Lincoln carried the passengers aboard the vessel and handed up their trunks. Each of the gentlemen drew out a piece of silver and threw it on the little deck.

"Gentlemen, you may think it was a very little thing, and in these days it seems to me a trifle; but it was a most important incident in my life. I could scarcely believe my eyes as I picked up the two silver half-dollars. I could scarcely credit that I, a poor boy, had earned a dollar in less than a day--that by honest work, I had earned a dollar!" (Lincoln's flatboatman wage was $10 a month.)

(Related by Frank B. Carpenter, the portrait-painter, as given out by President Lincoln to a party of friends in the White House executive chamber, Secretary Seward, notably, being among them.)

CONVICTION THROUGH A THRASHING.

In 1831, Abraham Lincoln, returning from a voyage to New Orleans, paid the usual filial visit to his father, living in Coles County. A famous wrestler, one Needham, hearing of the newcomer's prowess in wrestling, more general than pugilism on the border, called to try their strength. As the professional was in practise, and as the other, from his amiable disposition and his forbidding appearance was not so, the latter declined the honor of a hug and the forced repose of lying on the back. Nevertheless, taunted into the trial, he met the champion and defeated him in two goes. The beaten one was chagrined, and vented his vexation in this defiance:

"You have thrown me twice, Lincoln, but you cannot whip me!"

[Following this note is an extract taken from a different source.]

# Approximate values from a learned model for materials that may not exist (not calculations)

(1-11) Lu6Cr4Fe3C15 surface (P1, triclinic) by ML-DFT-r2SCAN → work function 3.52 eV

"I do not want to, and I don't want to get whipped myself," was the simple reply.

"Well, I 'stump' you to lick me!" went on Needham, thinking he was gaining ground. "Throwing a man is one thing and licking him another!"

"Look here, Needham," said the badgered man, at last, "if you are not satisfied that I can throw you every time, and want to be convinced through a thrashing, I will do that, too, for your sake!"